Roasted Potatoes and Wilted Kale
1 pound sweet potatoes
1 pound regular potatoes
1/3 cup olive oil
4-8 cloves peeled garlic (depending on how much you like garlic!! it gets roasted so its not that intense)
3/4 pound (1-2 bunches) chopped kale with the ribs removed
1/2 tsp of each salt, peper, garlic and onion powder, or to taste

Creamy/Spicy Tahini Dressing
1/4 cup well stirred tahini
4 tbs water
3 tbs lemon juice
1 garlic clove
1-3 tbs siracha (basically to taste depending on how spicy you want it dressing should be pink though)

Instructions:
-preheat oven to 400
-cut and peel the potatoes into 1/2 to 1 inch cubes
-toss with oil, whole garlic cloves, the salt/pepper and garlic/onion powder
- spread evenly on baking sheet (sheet should be covered in tin foil) and roast for 30 mins stirring every 10 mins
-meanwhile, toss the shredded kale in a (tiny) bit of oil (optional...I use m spritzer) and sprinkle with more garlic powder (note: this is NOT garlic salt)
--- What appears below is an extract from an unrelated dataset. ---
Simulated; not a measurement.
{"material": "Al₃Sc(111) on C-ended WC(0001) (tungsten carbide structure)", "family": "metal films on ceramics with which they would react", "design": {"metal": "Al3Sc(111)", "substrate": "WC(0001):C"}, "interface": "Al₃Sc(111) on C-ended WC(0001) (tungsten carbide structure)", "metal_structure": "L1₂", "model": "A clean film on a clean face, at 0 K. It is strained to a common cell with at least six of its atoms to a layer, and never to a smaller one or a multiple of that, even where the two lattices match, so it usually meets the face at many different sites. The work of adhesion is the work to part them, or twice the metal's surface energy if that is less. The contact angle follows from it by the Young–Dupré equation.", "method": "r²SCAN+rVV10 with PAW at 450 eV, in the DFT code. The learned potential PET-MAD searched for the face's reconstruction and the film's placing, and DFT relaxed the lowest that it found, with the ceramic's lower half held and the film's outer layers rigid. There is no dipole correction. Each material's crystal and surface energy, and an insulator's band edges, were calculated once beforehand, and aren't among this design's timed runs.", "check_against_measurements": {"summary": "This method failed its check. On 45 pairs that would react, changes in the work of adhesion were 1.3 J/m² from those of liquid drops, mostly read at second hand, where 0.45 was allowed and predicting none gives 0.94. Under half of the large changes had the right sign. The drops' works were divided by 0.78, for temperature. A real drop lies on the products of its reaction, while this film lies on the unreacted crystal. The angle was not scored, and the height and any barrier are unchecked.", "properties": {}}, "known_limit": "The work to part is the strained film's, while the metal's surface energy is the unstrained one. The contact angle, the cap on the work of adhesion and any interface energy therefore mix the two, and may be biased where the strain changes the film's area by over 5%, as it does in this cell. The size of that bias wasn't calculated.", "warnings": ["The film is perfectly ordered, and none of its elements is let gather at a face. Its contact angle is only formal."], "caution": "Some of these results are doubtful; see the notes after them.", "work_of_adhesion_J_per_m2": 3.0, "work_to_part_J_per_m2": 6.58, "work_to_part_before_sides_relax_J_per_m2": 8.7, "work_to_part_by_PET_MAD_J_per_m2": 6.62, "given_back_as_sides_relax_J_per_m2": {"film": 0.71, "ceramic": 1.41}, "contact_angle_degrees": 0, "metal_surface_energy_J_per_m2": 1.5, "ceramic_surface_energy_mean_of_both_faces_J_per_m2": 5.39, "first_layer_above_highest_ceramic_atom_angstrom": 1.1, "first_layer_to_nearest_ceramic_atom": {"Al–W": {"least_angstrom": 2.89, "mean_angstrom": 2.94, "film_atoms": 9, "film_atoms_near_the_least": 9, "near_means_within_angstrom": 0.35}, "Al–C": {"least_angstrom": 1.93, "mean_angstrom": 1.98, "film_atoms": 9, "film_atoms_near_the_least": 9, "near_means_within_angstrom": 0.35}, "Sc–W": {"least_angstrom": 3.04, "mean_angstrom": 3.08, "film_atoms": 3, "film_atoms_near_the_least": 3, "near_means_within_angstrom": 0.35}, "Sc–C": {"least_angstrom": 2.1, "mean_angstrom": 2.12, "film_atoms": 3, "film_atoms_near_the_least": 3, "near_means_within_angstrom": 0.35}}, "in_the_top_angstrom_of_a_cell_of_the_bare_face": "1 C", "area_angstrom2": 95.1, "film_principal_strains": [0.0488, 0.0488], "angle_as_laid_between_film_shortest_in_plane_bond_and_face_shortest_repeat_degrees": 16.1, "k_mesh": [3, 3, 1], "crystals": ["Al₃Sc is indexed in Pm-3m, with a = 4.079 Å, as DFT relaxed it. It started from the Materials Project's entry mp-2121, which PET-MAD relaxed first."], "structure_relaxed_by_PET_MAD": {"cell_angstrom": [[-7.267, -7.552, 0.0], [2.907, -10.069, 0.0], [0.0, 0.0, 26.451]], "elements": ["W", "W", "W", "W", "W", "W", "W", "W", "W", "W", "W", "W", "W", "C", "C", "C", "C", "C", "C", "C", "C", "C", "C", "C", "C", "C", "W", "W", "W", "W", "W", "W", "W", "W", "W", "W", "W", "W", "W", "C", "C", "C", "C", "C", "C", "C", "C", "C", "C", "C", "C", "C", "W", "W", "W", "W", "W", "W", "W", "W", "W", "W", "W", "W", "W", "C", "C", "C", "C", "C", "C", "C", "C", "C", "C", "C", "C", "C", "Al", "Al", "Al", "Al", "Al", "Al", "Al", "Al", "Al", "Sc", "Sc", "Sc", "Al", "Al", "Al", "Al", "Al", "Al", "Al", "Al", "Al", "Sc", "Sc", "Sc", "Al", "Al", "Al", "Al", "Al", "Al", "Al", "Al", "Al", "Sc", "Sc", "Sc", "Al", "Al", "Al", "Al", "Al", "Al", "Al", "Al", "Al", "Sc", "Sc", "Sc"], "positions_angstrom": [[-2.907, -15.104, 5.5], [-4.36, -12.587, 5.5], [-5.814, -10.07, 5.5], [-1.454, -12.587, 5.5], [-2.907, -10.07, 5.5], [-4.36, -7.552, 5.5], [-0.0, -10.07, 5.5], [-1.454, -7.552, 5.5], [-2.907, -5.035, 5.5], [1.453, -7.552, 5.5], [-0.0, -5.035, 5.5], [-1.454, -2.518, 5.5], [-0.0, -0.0, 5.5], [-2.907, -13.426, 6.859], [-4.36, -10.908, 6.859], [-5.814, -8.391, 6.859], [-1.454, -10.908, 6.859], [-2.907, -8.391, 6.859], [-4.36, -5.874, 6.859], [-0.0, -8.391, 6.859], [-1.454, -5.874, 6.859], [-2.907, -3.357, 6.859], [1.453, -5.874, 6.859], [-0.0, -3.357, 6.859], [1.453, -10.908, 6.859], [-4.36, -15.943, 6.859], [-2.907, -15.104, 8.296], [-4.36, -12.586, 8.296], [-5.813, -10.069, 8.296], [-1.453, -12.586, 8.296], [-2.907, -10.069, 8.296], [-4.36, -7.552, 8.296], [0.0, -10.069, 8.296], [-1.453, -7.552, 8.296], [-2.907, -5.034, 8.296], [1.453, -7.552, 8.296], [0.0, -5.034, 8.296], [-1.453, -2.517, 8.296], [0.0, 0.0, 8.296], [-2.908, -13.425, 9.707], [-4.36, -10.903, 9.712], [-5.817, -8.398, 9.707], [-1.454, -10.905, 9.705], [-2.899, -8.39, 9.708], [-4.363, -5.864, 9.707], [-0.0, -8.388, 9.708], [-1.458, -5.879, 9.71], [-2.9, -3.365, 9.712], [1.456, -5.868, 9.696], [0.003, -3.353, 9.713], [1.454, -10.911, 9.709], [-4.358, -15.944, 9.707], [-2.926, -15.087, 11.19], [-4.358, -12.578, 11.177], [-5.816, -10.066, 11.182], [-1.436, -12.592, 11.151], [-2.904, -10.061, 11.168], [-4.366, -7.55, 11.137], [-0.001, -10.06, 11.157], [-1.448, -7.556, 11.167], [-2.906, -5.034, 11.177], [1.476, -7.537, 11.17], [-0.017, -5.036, 11.142], [-1.443, -2.519, 11.177], [2.903, -10.083, 11.161], [-2.924, -13.396, 12.46], [-4.348, -10.877, 12.559], [-5.791, -8.377, 12.512], [-1.46, -10.916, 12.466], [-2.938, -8.364, 12.519], [-4.381, -5.904, 12.472], [0.052, -8.347, 12.504], [-1.43, -5.905, 12.575], [-2.88, -3.39, 12.538], [1.457, -5.868, 12.426], [0.001, -3.394, 12.504], [1.451, -10.888, 12.499], [-4.391, -15.926, 12.48], [-5.775, -16.746, 13.658], [-10.24, -14.247, 13.664], [-5.759, -11.825, 13.599], [-7.121, -14.186, 13.692], [-7.256, -19.321, 13.607], [-4.369, -9.186, 13.737], [-3.023, -16.727, 13.634], [-8.665, -11.808, 13.717], [-10.173, -19.33, 13.612], [-8.673, -16.765, 13.793], [-1.576, -14.303, 13.809], [-7.257, -9.252, 13.889], [-10.08, -16.521, 16.261], [-4.062, -14.738, 16.198], [-8.612, -10.52, 16.217], [-9.337, -13.389, 16.095], [-3.519, -11.931, 16.224], [-4.854, -17.625, 16.227], [-7.031, -15.599, 16.131], [-8.589, -21.41, 16.521], [-5.619, -9.786, 16.248], [-4.848, -6.792, 16.281], [-6.45, -12.684, 16.279], [-7.848, -18.525, 16.323], [-7.576, -13.935, 18.596], [-9.029, -19.809, 18.596], [-6.123, -8.062, 18.596], [-8.303, -16.872, 18.596], [-2.489, -15.194, 18.596], [-6.849, -10.998, 18.596], [-10.483, -14.774, 18.596], [-4.669, -13.096, 18.596], [-6.123, -18.97, 18.596], [-5.396, -16.033, 18.596], [-9.756, -11.838, 18.596], [-3.943, -10.159, 18.596], [-6.607, -17.292, 20.951], [-10.967, -13.096, 20.951], [-5.154, -11.418, 20.951], [-5.88, -14.355, 20.951], [-7.334, -20.228, 20.951], [-4.427, -8.481, 20.951], [-3.7, -16.452, 20.951], [-8.06, -12.257, 20.951], [-9.514, -18.131, 20.951], [-8.787, -15.194, 20.951], [-2.974, -13.516, 20.951], [-7.334, -9.32, 20.951]]}, "structure_relaxed_by_DFT": {"cell_angstrom": [[-7.267, -7.552, 0.0], [2.907, -10.069, 0.0], [0.0, 0.0, 26.451]], "elements": ["W", "W", "W", "W", "W", "W", "W", "W", "W", "W", "W", "W", "W", "C", "C", "C", "C", "C", "C", "C", "C", "C", "C", "C", "C", "C", "W", "W", "W", "W", "W", "W", "W", "W", "W", "W", "W", "W", "W", "C", "C", "C", "C", "C", "C", "C", "C", "C", "C", "C", "C", "C", "W", "W", "W", "W", "W", "W", "W", "W", "W", "W", "W", "W", "W", "C", "C", "C", "C", "C", "C", "C", "C", "C", "C", "C", "C", "C", "Al", "Al", "Al", "Al", "Al", "Al", "Al", "Al", "Al", "Sc", "Sc", "Sc", "Al", "Al", "Al", "Al", "Al", "Al", "Al", "Al", "Al", "Sc", "Sc", "Sc", "Al", "Al", "Al", "Al", "Al", "Al", "Al", "Al", "Al", "Sc", "Sc", "Sc", "Al", "Al", "Al", "Al", "Al", "Al", "Al", "Al", "Al", "Sc", "Sc", "Sc"], "positions_angstrom": [[-2.907, -15.104, 5.5], [-4.36, -12.587, 5.5], [-5.814, -10.07, 5.5], [-1.454, -12.587, 5.5], [-2.907, -10.07, 5.5], [-4.36, -7.552, 5.5], [-0.0, -10.07, 5.5], [-1.454, -7.552, 5.5], [-2.907, -5.035, 5.5], [1.453, -7.552, 5.5], [-0.0, -5.035, 5.5], [-1.454, -2.518, 5.5], [-0.0, -0.0, 5.5], [-2.907, -13.426, 6.859], [-4.36, -10.908, 6.859], [-5.814, -8.391, 6.859], [-1.454, -10.908, 6.859], [-2.907, -8.391, 6.859], [-4.36, -5.874, 6.859], [-0.0, -8.391, 6.859], [-1.454, -5.874, 6.859], [-2.907, -3.357, 6.859], [1.453, -5.874, 6.859], [-0.0, -3.357, 6.859], [1.453, -10.908, 6.859], [-4.36, -15.943, 6.859], [-2.907, -15.104, 8.296], [-4.36, -12.586, 8.296], [-5.813, -10.069, 8.296], [-1.453, -12.586, 8.296], [-2.907, -10.069, 8.296], [-4.36, -7.552, 8.296], [0.0, -10.069, 8.296], [-1.453, -7.552, 8.296], [-2.907, -5.034, 8.296], [1.453, -7.552, 8.296], [0.0, -5.034, 8.296], [-1.453, -2.517, 8.296], [0.0, 0.0, 8.296], [-2.908, -13.423, 9.69], [-4.358, -10.901, 9.688], [-5.815, -8.394, 9.684], [-1.455, -10.905, 9.684], [-2.902, -8.391, 9.69], [-4.364, -5.865, 9.682], [0.001, -8.388, 9.688], [-1.458, -5.878, 9.685], [-2.902, -3.362, 9.69], [1.458, -5.869, 9.678], [0.004, -3.351, 9.69], [1.451, -10.909, 9.687], [-4.361, -15.943, 9.682], [-2.927, -15.087, 11.15], [-4.358, -12.584, 11.138], [-5.815, -10.065, 11.137], [-1.441, -12.594, 11.12], [-2.902, -10.059, 11.125], [-4.367, -7.546, 11.115], [-0.003, -10.059, 11.126], [-1.448, -7.554, 11.129], [-2.912, -5.034, 11.13], [1.476, -7.535, 11.138], [-0.008, -5.036, 11.113], [-1.442, -2.517, 11.138], [2.903, -10.081, 11.12], [-2.929, -13.41, 12.43], [-4.349, -10.883, 12.52], [-5.799, -8.371, 12.464], [-1.459, -10.919, 12.43], [-2.933, -8.365, 12.466], [-4.38, -5.895, 12.43], [0.038, -8.354, 12.464], [-1.438, -5.895, 12.502], [-2.886, -3.382, 12.492], [1.468, -5.866, 12.405], [0.012, -3.395, 12.462], [1.456, -10.893, 12.465], [-4.395, -15.93, 12.448], [-5.783, -16.754, 13.592], [-10.222, -14.242, 13.586], [-5.748, -11.825, 13.557], [-7.144, -14.2, 13.596], [-7.258, -19.319, 13.536], [-4.37, -9.182, 13.629], [-3.014, -16.718, 13.55], [-8.666, -11.81, 13.619], [-10.172, -19.336, 13.541], [-8.692, -16.77, 13.731], [-1.562, -14.301, 13.749], [-7.248, -9.256, 13.797], [-10.057, -16.56, 16.262], [-4.082, -14.807, 16.121], [-8.599, -10.571, 16.181], [-9.337, -13.428, 16.087], [-3.516, -11.966, 16.18], [-4.867, -17.687, 16.201], [-7.072, -15.658, 16.108], [-8.617, -21.479, 16.48], [-5.634, -9.828, 16.22], [-4.86, -6.873, 16.191], [-6.428, -12.724, 16.189], [-7.847, -18.602, 16.232], [-7.584, -13.968, 18.545], [-9.037, -19.841, 18.545], [-6.131, -8.094, 18.545], [-8.311, -16.904, 18.545], [-2.497, -15.226, 18.545], [-6.857, -11.031, 18.545], [-10.491, -14.807, 18.545], [-4.677, -13.128, 18.545], [-6.131, -19.002, 18.545], [-5.404, -16.065, 18.545], [-9.764, -11.87, 18.545], [-3.951, -10.192, 18.545], [-6.615, -17.324, 20.9], [-10.975, -13.128, 20.9], [-5.162, -11.45, 20.9], [-5.888, -14.387, 20.9], [-7.342, -20.261, 20.9], [-4.435, -8.513, 20.9], [-3.708, -16.485, 20.9], [-8.068, -12.289, 20.9], [-9.522, -18.163, 20.9], [-8.795, -15.226, 20.9], [-2.982, -13.548, 20.9], [-7.342, -9.352, 20.9]]}, "work_of_adhesion_is_capped": "The calculated work to part is larger than the metal's own work of cohesion, so the work of adhesion is the latter. The work to part is the interface's, and a margin of under about 0.1 J/m² doesn't settle which would break first.", "notes_on_the_results": {"warnings": ["The first layer's atoms have moved sideways against one another by 1.0 Å in rms, so that layer has turned or rearranged under the rest of the film, and the results are for that structure. In PET-MAD this placing takes 6.62 J/m² to part, against a median of 6.62 for all 16.", "The ceramic's top, from which the height is taken, is at its highest C, and 0.25 Å above the bare face's. Of the atoms in its outer 1 Å, 13 of 13 C have risen by 0.13 to 0.25 Å.", "Relaxed from where they part, the two sides would give 6.72 J/m². The work to part is less, since a side lies lower when it's relaxed as it was first made.", "By PET-MAD's energies of known phases, these two would react, by 0.05 eV an atom. This is their contact before any new phase has grown."]}, "run_times": ["search of a film's placings with PET-MAD (126 atoms): 240 s on 16 vCPUs (AMD EPYC).", "r²SCAN+rVV10 relaxation of a slab, 7 runs (48 to 126 atoms): 65 to 1,453 s each on 16 vCPUs (Intel Xeon)."]}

-add the kale for the last 5 mins of cooking, just enough time to wilt it
-to make the tahini sauce:
          -in a food processor, puree tahini, lemon juice, water, garlic, and siracha
          -if to thick add more water
-after kale is wilted remove from oven, stir potatoes, garlic and kale together and drizzle with tahini and enjoy!